I built a Django application for a client about a year ago. He has now resold the application to some super secret government agency that they won't even tell me the name of.
Part of the application dynamically generates PDF files using the python library xhtml2pdf (pisa). The Government doesn't like this library, they won't tell me why, they said I have to use HTMLDOC for pdf generation.
There's not much documentation on this library, but from reading the PHP example, it looks like you can just communicate with it through the shell, so it should work with Python. However, I'm having a hard time passing the html to HTMLDOC. It looks like HTMLDOC will only accept a file, but I really need to pass the html as a string since it's dynamically generated. (Or write the html string to a temporary file and then pass that temporary file to HTMLDOC).

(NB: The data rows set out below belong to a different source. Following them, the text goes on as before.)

HfTiSi4 (Amm2, #38), (010) face, film 7.2 angstroms in thickness by SevenNet-l3i5 (machine-learned potential) => surface energy per unit area 2.00 J m⁻²
tin dioxide (P3121, #152), (0001) face, film 6.3 angstroms in thickness by PET-OMAD-S (machine-learned potential) => surface energy per unit area 0.85 J m⁻²
orthorhombic platinum silicide (Pnma, #62), (010) face, film 3.6 angstroms in thickness by DFT-PBE => surface energy per unit area 1.08 J m⁻²
C54 titanium disilicide, (001) face, film 10.6 angstroms in thickness by DFT-PBE (remark: doubtful: it includes the strain energy of another functional's geometry) => surface energy per unit area 1.88 J m⁻²
dicopper tin trisulfide (Cc, #9), (010) face, film 11.6 angstroms in thickness by PBE+D3(BJ) (remark: doubtful: it includes the strain energy of another functional's geometry) => surface energy per unit area 0.66 J m⁻²
CsCl-type NiMn, (110) face, film 10.1 angstroms in thickness by DFT-PBEsol => surface energy per unit area 2.04 J m⁻²
CdHgZnS3 (Imm2, #44), (010) face, film 5.9 angstroms in thickness by PET-OMAD-S+D3(BJ) (machine-learned potential) => surface energy per unit area 0.65 J m⁻²
MoGeSi (Cmcm, #63), (001) face, film 11.6 angstroms in thickness by optB88-vdW (remark: doubtful: it includes the strain energy of another functional's geometry) => surface energy per unit area 1.98 J m⁻²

I thought StringIO would work for this, but I'm getting an error. Here's what I have:
def render_to_pdf(template_src, context_dict):
template = get_template(template_src)
context = Context(context_dict)
html = template.render(context)
result = StringIO.StringIO(html.encode("utf-8"))
os.putenv("HTMLDOC_NOCGI", "1")
#this line throws "[Errno 2] No such file or directory"

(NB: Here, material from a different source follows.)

Simulation summary

Mg3Y4Bi in R-3m, (11-20) surface, 13.3 Å film | r2SCAN+SOC | workfunction: 3.65 eV
CaYPt2 in Amm2, orthorhombic, (010) facet, film thickness 9.6 Å | hybrid DFT (HSE06) | calculated band gap E_g: 0.00 eV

htmldoc = subprocess.Popen("htmldoc -t pdf --quiet '%s'" % result, stdout=subprocess.PIPE).communicate()
pdf = htmldoc[0]
result.close()
return HttpResponse(pdf, mimetype='application/pdf')

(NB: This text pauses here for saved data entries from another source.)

| formula | system | functional | remark | result |
|---|---|---|---|---|
| amorphous SiO₂ surface carrying 4.1 × 10¹⁴ OH/cm² | band of the O-H stretch of weakly hydrogen-bonded OH bonded to Si (one mode per cell) at the reacting site after the step O-H* + SiCl4 → O-SiCl3* + HCl, 1.5 nm² surface cell | PBEsol | not checked against measurements; one small patch, and a learned potential made the glass; the product may have lower forms; rough, from few k-points | IR intensity per cell summed over both in-plane directions 1000 km/mol |
| amorphous Al2O3 with 7.2 OH per nm² | band of the symmetric Al-O stretch of OH bonded to two Al (mixed with the skeletal bend at Al bonded to five O; one mode per cell), 1.1 nm² cell | PBEsol | not checked against measurements; one small patch, and a learned potential made the glass; less sure, as it couples to atoms that were held; rough, from few k-points | IR intensity per cell summed over both in-plane directions 39 km/mol |
| otherwise hydrogen-covered silicon (110) face | band of the Si-H stretch of SiH bonded to Si (one mode per cell) at the reacting site after the step SiH3* → SiH* + H2(g) (at two bonded surface atoms (Si-SiH3 and Si-H)), 1.3 nm² surface cell | PBEsol | not checked against measurements; the product may have lower forms; rough, from few k-points | IR intensity per cell summed over both in-plane directions 250 km/mol |
| β-Si₃N₄(0001) surface terminated with 6.0 NH₂ and 6.0 NH per nm² | band of the symmetric Si-N stretch of NH bonded to two Si (mixed with the rock of CH3 bonded to Si; symmetric Si-C stretch of CH3 bonded to Si; one mode per cell) at the reacting site after the step N-H* + SiMe2(NMe2)2 → N-SiMe2(NMe2)* + HNMe2, 1.5 nm² surface cell | PBEsol | not checked against measurements; the product may have lower forms; less sure, as it couples to atoms that were held; rough, from few k-points | IR intensity per cell summed over both in-plane directions 26 km/mol |
| hydroxylated monoclinic HfO2(-111), with 2.3 terminal OH and 2.3 bridging OH per nm² | band of the skeletal bend at W bonded to five F and two O (mixed with the skeletal bend at Hf bonded to F and six O; the 3rd highest in wavenumber of 3 such; one mode per cell) at the reacting site after the step O-H* + WF6 → O-WF5* + HF, 1.3 nm² cell | PBEsol | not checked against measurements; the product may have lower forms; less sure, as it couples to atoms that were held | out-of-plane IR intensity per cell 15 km/mol |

Any ideas, tips, or help would be really appreciated.
Thanks.
UPDATE
Stack Trace:
Environment:
Request Method: GET
Request URL: (redacted)
Django Version: 1.3 alpha 1 SVN-14921
Python Version: 2.6.5
Installed Applications:
['django.contrib.auth',
'django.contrib.contenttypes',
'django.contrib.sessions',
'django.contrib.sites',
'django.contrib.messages',
'django.contrib.admin',
'application']
Installed Middleware:
('django.middleware.common.CommonMiddleware',
'django.contrib.sessions.middleware.SessionMiddleware',
'django.middleware.csrf.CsrfViewMiddleware',
'django.contrib.auth.middleware.AuthenticationMiddleware',
'django.contrib.messages.middleware.MessageMiddleware')
Traceback:
File "/usr/local/lib/python2.6/dist-packages/django/core/handlers/base.py" in get_response
111. response = callback(request, *callback_args, **callback_kwargs)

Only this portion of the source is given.